The seated position on the floor 72c of the channel 72 provides clearance for the shaft 70 to be received into the bore of the rotor 62 during installation without the seal 74 “catching” on the side of the rotor 62. Optionally, an adhesive may be applied between the seal 74 and the channel floor 72c to affix the seal 74 in the channel. The adhesive may be a polymeric material that degrades when exposed to engine operational temperatures. During engine operation, the seal 74 diametrically expands under centrifugal forces to contact the seal surface 68 for sealing when the shaft 70 rotates.
It is desirable to reduce wear on a rotor, as rotors are typically large, expensive components that cannot be easily repaired or replaced. Sealing between a shaft and a rotor, however, is particularly challenging in that regard.
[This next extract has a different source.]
r²SCAN gives AgAuF7 (Pnma, orthorhombic) a mean Bader charge (Ag) of 1.37 e, a mean Bader charge (Au) of 2.20 e and a mean Bader charge (F) of -0.51 e. r²SCAN gives YPdCu4 (P-6m2, hexagonal) a mean Bader charge (Y) of 1.77 e, a mean Bader charge (Pd) of -0.84 e and a mean Bader charge (Cu) of -0.23 e. r²SCAN gives LaAg6In6 (Immm, orthorhombic) a mean Bader charge (La) of 1.40 e, a mean Bader charge (Ag) of -0.33 e and a mean Bader charge (In) of 0.09 e. r²SCAN predicts that La5Mg4Zn (P4/mmm, tetragonal) has a mean Bader charge (La) of 0.74 e, a mean Bader charge (Mg) of -0.59 e and a mean Bader charge (Zn) of -1.33 e. r²SCAN predicts that Ta2NbZn (P4/mmm, tetragonal) has a mean Bader charge (Ta) of 0.29 e, a mean Bader charge (Nb) of 0.10 e and a mean Bader charge (Zn) of -0.68 e. r²SCAN predicts that EuIr4In2Ge4 (I-42m, tetragonal) has a mean Bader charge (Eu) of 1.41 e, a mean Bader charge (Ir) of -1.02 e, a mean Bader charge (In) of 0.68 e and a mean Bader charge (Ge) of 0.33 e. r²SCAN predicts that Ca3CuZn8 (R3m, rhombohedral) has a mean Bader charge (Ca) of 1.30 e, a mean Bader charge (Cu) of -0.27 e and a mean Bader charge (Zn) of -0.45 e. r2SCAN+U predicts that cobalt orthoarsenate (P21/c, monoclinic) has a mean Bader charge (Co) of 1.46 e, a mean Bader charge (As) of 2.82 e and a mean Bader charge (O) of -1.25 e. r²SCAN gives YAgSnS3 (Pnma, orthorhombic) a mean Bader charge (Ag) of 0.35 e, a mean Bader charge (Y) of 2.02 e, a mean Bader charge (Sn) of 1.11 e and a mean Bader charge (S) of -1.16 e. r²SCAN predicts that Ta2NbPt8 (C2/m) has a mean Bader charge (Ta) of 1.79 e, a mean Bader charge (Nb) of 1.70 e and a mean Bader charge (Pt) of -0.66 e. r²SCAN predicts that Zr3MnSi2 (Pnma, orthorhombic) has a mean Bader charge (Zr) of 1.17 e, a mean Bader charge (Mn) of -0.11 e and a mean Bader charge (Si) of -1.70 e. r²SCAN gives CsHgF4 (C2/c, monoclinic) a mean Bader charge (Cs) of 0.94 e, a mean Bader charge (Hg) of 1.60 e and a mean Bader charge (F) of -0.63 e.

Even though the seal and the rotor are rotating in the same direction with no or substantially no relative rotational movement there between, the seal can shift through various engine cycles, potentially wearing the rotor. The disclosed seal 74 is made of the C/C composite 76 and is low in weight/density. In comparison to a denser metallic seals, the seal 74 thus produces lower centrifugal forces against the rotor 62, thereby facilitating reductions in wear. Additionally, the seal 74 is highly lubricious in comparison to metallic seals, which may further facilitate wear reduction.
Although a combination of features is shown in the illustrated examples, not all of them need to be combined to realize the benefits of various embodiments of this disclosure. In other words, a system designed according to an embodiment of this disclosure will not necessarily include all of the features shown in any one of the Figures or all of the portions schematically shown in the Figures. Moreover, selected features of one example embodiment may be combined with selected features of other example embodiments.
The preceding description is exemplary rather than limiting in nature. Variations and modifications to the disclosed examples may become apparent to those skilled in the art that do not necessarily depart from this disclosure. The scope of legal protection given to this disclosure can only be determined by studying the following claims.